▸ EXERCISE GOAL
For the entries below, the result should be an exact transcription of the lines from the one with "Sn2Ge5C & Cmm2" up to and including the one with "tetragonal AlPd2Nb &", and only those.

-- PROVIDED ENTRIES follows --

compound & symmetry & case & functional & remark & volume [Å³ per atom] & experiment \\
\hline
trigonal ZrTi3Hf2N6 & P-3m1 & - & BEEF-vdW & - & 10.8 & - \\
trigonal Ag2SrSe2 & P-3m1 & - & SevenNet-0 (machine-learned potential) & - & 25.3 & - \\
monoclinic SnTi2ZrS8 & P2/m & biaxially strained by +0.75% in the (001) plane & GFN1-xTB (tight binding) & doubtful: it relaxed to a cell whose proportions differ from the given one's by over 8% & 18.2 & - \\
rhombohedral La2OCl & R-3m & - & DFT (r2SCAN) & - & 21.1 & - \\
cubic ZrNiF6 & Fm-3m & biaxially strained by -1.5% in the (001) plane & PBE0-1/3 & - & 15.6 & - \\
tetragonal In2AlMg & I-4m2 & - & hybrid DFT (HSE06) & - & 22.4 & - \\
IrAgSn4 & P4/mmm & - & PET-OMat-S (machine-learned potential) & - & 24.1 & - \\
MgPt6Ag & Fm-3m & - & rSCAN & - & 15.5 & - \\
rhombohedral BiKSe2 & R3m & at a pressure of 3 GPa & MACE-MPA-0 (machine-learned potential) & - & 29.3 & BiKSe2 (R-3m) at ambient pressure: volume 30.22 Å³/atom (298 K, diffraction) \\
tetragonal MgHg2BeTe4 & I-4 & - & DFT-PBEsol & - & 30.5 & - \\
triclinic CdAgLiSiSe3Te & P1 & - & optB88-vdW & - & 26.9 & - \\
monoclinic Se2O & C2 & - & MACE-MPA-0+D3(BJ) (machine-learned potential) & - & 24.1 & - \\
BaPdCdGa & R3m & - & DFT-PBEsol & - & 25.5 & - \\
tetragonal IrBa2O4 & I4/mmm & - & HSE12+SOC & - & 15.2 & - \\
Sn2Ge5C & Cmm2 & - & GFN1-xTB (tight binding) & - & 22.2 & - \\
trigonal Ga3InN3As & P3m1 & - & hybrid DFT (HSE06) & - & 14.9 & - \\
Na2LiTaS4 & P-42m & -1% uniaxial strain along [100] & hybrid DFT (HSE06) & - & 36.1 & - \\
tetragonal AlPd2Nb & P4/mmm & at a pressure of 6 GPa & DFT-PBEsol & - & 14.4 & - \\
tetragonal Zn2CoZr3 & P4/mmm & - & DFT (r2SCAN) & not the ground state; doubtful & 17.5 & - \\
Ga3AlAsSb3 & Pmm2 & +1.2% biaxial strain in the (100) plane & hybrid DFT (HSE06) & - & 27.9 & - \\
tetragonal ScY3Mg2 & P4/mmm & - & PET-OMAD-S (machine-learned potential) & - & 26.9 & - \\
hexagonal TiSe & P6_3/mmc & uniaxially strained by -0.5% along [0001] & DFT (LDA) & - & 16.5 & unstrained TiSe (P63/mmc): volume 17.06 Å³/atom (diffraction) \\
tetragonal B2NP & I-42d & - & GFN1-xTB (tight binding) & - & 8.7 & - \\
trigonal ordered CdSe0.75Te0.25 & P3m1 & - & Stillinger-Weber (force field) & - & 29.2 & - \\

-- PROVIDED ENTRIES concluded --

▸ RESPONSE AREA
Sn2Ge5C & Cmm2 & - & GFN1-xTB (tight binding) & - & 22.2 & - \\
trigonal Ga3InN3As & P3m1 & - & hybrid DFT (HSE06) & - & 14.9 & - \\
Na2LiTaS4 & P-42m & -1% uniaxial strain along [100] & hybrid DFT (HSE06) & - & 36.1 & - \\
tetragonal AlPd2Nb & P4/mmm & at a pressure of 6 GPa & DFT-PBEsol & - & 14.4 & - \\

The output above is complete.